→ **Work task**:
Extract, verbatim, all lines starting at the one containing "SrLa2NiTe5 (P4/nmm) by" and ending with the final line of the listing, and no others.

→ **Supplied information**:
Calculated properties

Calculations on Sr$_2$Rh$_4$B (strontium rhodium boride) (space group I4/mmm) with r2SCAN yield a largest atomic moment of 0.40 μB, a magnetisation of 0.12 T, a size of the spin polarisation at Fermi level of 48 % and a lead of parallel spins over the best other order of 6 meV per magnetic atom.
Calculations on NbSb (space group P4/n) with r2SCAN yield a volume of 22 Å³ per atom.
Calculations on Ru2Ir3Sb5Te5 (space group Pc) with r2SCAN+rVV10 yield a density of 9.92 g/cm³ and a cohesive energy of 4.61 eV/atom.
With r2SCAN+rVV10, we obtain for W10S19 (space group Pmc21) a density of 7.67 g/cm³, an energy above competing phases of 36 meV/atom and a cohesive energy of 5.78 eV/atom.
With r2SCAN, we obtain for IMo$_2$NbTe$_5$ (space group Pmmn) a net magnetic moment of 0.0 μB per atom.
Calculations on AgBa$_{12}$LaLu$_{22}$O$_{48}$ (space group Pm) with HSE06 yield a calculated band gap of 1.6 eV.
Calculations on Co4GeSi7 (space group P-43m) with r2SCAN yield a volume of 13 Å³ per atom.
With r2SCAN, we obtain for AgF$_2$ (silver fluoride) (space group Cmc2$_1$) a shear modulus of 6 GPa and a Young's modulus of 17 GPa.
With r2SCAN+rVV10, we obtain for NaBiO$_3$ (sodium bismuth oxide) (space group P$\bar{3}$1c) a calculated band gap of 1.7 eV. Measurements on NaBiO3 (R-3) find an optical gap of 2.6 eV (at an unstated temperature).
With r2SCAN+rVV10, we obtain for the (110) facet of NiTh$_2$N$_3$ (nickel thorium nitride) (space group Immm) a surface energy of 1.6 J/m².
With r2SCAN, we obtain for Ni$_{26}$RuPt$_{50}$Zn intermetallic (space group P3) (remark: the magnetic order is undecided) a net magnetic moment of 0.0 μB per atom.
Calculations on Cs$_2$AuH$_2$ (cesium gold hydride) (space group P4/mnc) with r2SCAN+rVV10 yield a density of 4.20 g/cm³, an energy above competing phases of 55 meV/atom, a cohesive energy of 2.26 eV/atom and a states at Fermi level of 0.42 per eV per atom.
Computed values

formula & case & method & remark & result \\
\hline
bare Ru(0001) & surface Ru atom (bonded to H and 9 Ru; level with the adsorbate-free surface's top heavy atom) beside intact adsorbed SiH3(NiPr2), coverage 0.99 per nm² & r2SCAN ΔSCF on r2SCAN+rVV10 geometries & its lab check passed, but had no case like this; at best metastable, as a reacted form is lower & E$_{B}$(Ru 3d5/2) (E$_{F}$ = 0, calibrated to one experimental line) 279.67 eV; XPS chemical shift of Ru 3d5/2 from the substrate component -0.32 eV; initial-state contribution to the Ru 3d5/2 core-level shift relative to the substrate peak -0.28 eV; screening component of the substrate-referenced ruthenium 3d5/2 binding-energy shift -0.04 eV \\
clean RuAl(110) & surface Ru atom (bonded to 6 Al and 4 Ru, and to Cl of the adsorbate; level with the adsorbate-free surface's top heavy atom; one of 3 alike) beside reacted WOCl4 (split into Cl3OW (on Al and Ru) and Cl (on Al and Ru)), coverage 1.00 per nm² & PBEsol ΔSCF on r2SCAN+rVV10 geometries & its lab check passed, but had no case like this; its calibration, in a metal, may not carry over; other products may be lower & E$_{B}$(Ru 3d5/2) (E$_{F}$ = 0, calibrated to one experimental line) 278.64 eV \\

HfLi2F6 (space group P-31m) | r2SCAN | calculated lowest direct band-gap energy E_dir 8.414 eV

Calculated properties

Calculations on RuCoSi in P4/nmm, No. 129 ((001)-plane biaxial strain: +1.5%) with r2SCAN yield a density of states within about 0.2 eV of the Fermi level of 0.751 states/eV per atom, a spin polarisation near the Fermi level of 7.59 % and a largest spin moment on one atom of 0.928 μB.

BaAg3P (P3m1) by r2SCAN → ΔHf -0.4 eV per atom
layered perovskite cesium antimony bromide by HSE06 → ΔHf -1.3 eV per atom
CoInTeO5 (P-1) by r²SCAN+U+rVV10 → ΔHf -1.4 eV per atom
TiTaCr (P3m1) by r2SCAN → ΔHf 0.1 eV per atom
TbSn3Bi5 (P4/nmm) by r²SCAN+rVV10 → ΔHf -0.2 eV per atom
MgSb2SiTe6 (R-3m) by r²SCAN+rVV10 → ΔHf -0.2 eV per atom
FeGa3O6 (P-6m2) by r²SCAN+rVV10 → ΔHf -1.9 eV per atom
Sc4Te5 (P63/mmc), no spin by r²SCAN+rVV10 → ΔHf -1.4 eV per atom
MnTiTe2 (Pbcn) by r²SCAN+rVV10 → ΔHf -0.7 eV per atom
SnVO2 (P-3) by r²SCAN+U+rVV10 → ΔHf -1.9 eV per atom
BaLa2Re4O12 (Pm) by HSE06 → ΔHf -2.1 eV per atom
PrPtSi (P63/mmc) by r2SCAN → ΔHf -1.2 eV per atom
Mn(SH)Br (P3m1) by r²SCAN+rVV10 → ΔHf -0.8 eV per atom
CoMnTa2Te4 (Pmn21) by r²SCAN+rVV10 → ΔHf -0.3 eV per atom
Ti2MoN4 (Cmcm) by r2SCAN → ΔHf -1.1 eV per atom
Sc4MgSi2 (Pbcm) by r2SCAN → ΔHf -0.6 eV per atom
Ti2RuO5 (Pmn21) by r²SCAN+U → ΔHf -2.7 eV per atom
Zn4SbAsI2 (I-4) by HSE06 → ΔHf -0.4 eV per atom
SrIrAs (I41md) by r2SCAN → ΔHf -0.8 eV per atom
BaYO(BO3) (Ama2) by r2SCAN → ΔHf -3.3 eV per atom
SrLa2NiTe5 (P4/nmm) by r2SCAN → ΔHf -1.4 eV per atom
antimony trioxide (Fd-3m), no spin by r²SCAN+rVV10 → ΔHf -1.4 eV per atom [experiment: Sb2O3 (A (low-temperature solid), Fd-3m): formation enthalpy = -171 kcal/mol (298 K)]
Fe5AsN4 (I-4) by r²SCAN+rVV10 → ΔHf -0.1 eV per atom
Zr3Ta2Ga2Si (Cmcm) by r2SCAN → ΔHf -0.7 eV per atom
NbFe2 (P63/mmc) by r²SCAN+rVV10 → ΔHf 0.0 eV per atom [experiment: NbFe2 (C14, P63/mmc): formation enthalpy = -61.4 kJ/mol]
Ti2WMo2Mn6In (Immm) by r2SCAN → ΔHf 0.1 eV per atom
NiZrWN4 (Pnma) by r2SCAN → ΔHf -0.7 eV per atom
Co4MnO8 (P21/c) by HSE06 → ΔHf -1.3 eV per atom
CaNiScO4 (P-1) by r²SCAN+U → ΔHf -2.7 eV per atom
Sr2MgIn2N4 (C2/m) by r2SCAN → ΔHf -0.6 eV per atom
SrLa2CoO6 (P21/c) by r²SCAN+U → ΔHf -2.8 eV per atom
IrO(AsO4) (C2/c) by r²SCAN+rVV10 → ΔHf -1.0 eV per atom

→ **Finished task**:
SrLa2NiTe5 (P4/nmm) by r2SCAN → ΔHf -1.4 eV per atom
antimony trioxide (Fd-3m), no spin by r²SCAN+rVV10 → ΔHf -1.4 eV per atom [experiment: Sb2O3 (A (low-temperature solid), Fd-3m): formation enthalpy = -171 kcal/mol (298 K)]
Fe5AsN4 (I-4) by r²SCAN+rVV10 → ΔHf -0.1 eV per atom
Zr3Ta2Ga2Si (Cmcm) by r2SCAN → ΔHf -0.7 eV per atom
NbFe2 (P63/mmc) by r²SCAN+rVV10 → ΔHf 0.0 eV per atom [experiment: NbFe2 (C14, P63/mmc): formation enthalpy = -61.4 kJ/mol]
Ti2WMo2Mn6In (Immm) by r2SCAN → ΔHf 0.1 eV per atom
NiZrWN4 (Pnma) by r2SCAN → ΔHf -0.7 eV per atom
Co4MnO8 (P21/c) by HSE06 → ΔHf -1.3 eV per atom
CaNiScO4 (P-1) by r²SCAN+U → ΔHf -2.7 eV per atom
Sr2MgIn2N4 (C2/m) by r2SCAN → ΔHf -0.6 eV per atom
SrLa2CoO6 (P21/c) by r²SCAN+U → ΔHf -2.8 eV per atom
IrO(AsO4) (C2/c) by r²SCAN+rVV10 → ΔHf -1.0 eV per atom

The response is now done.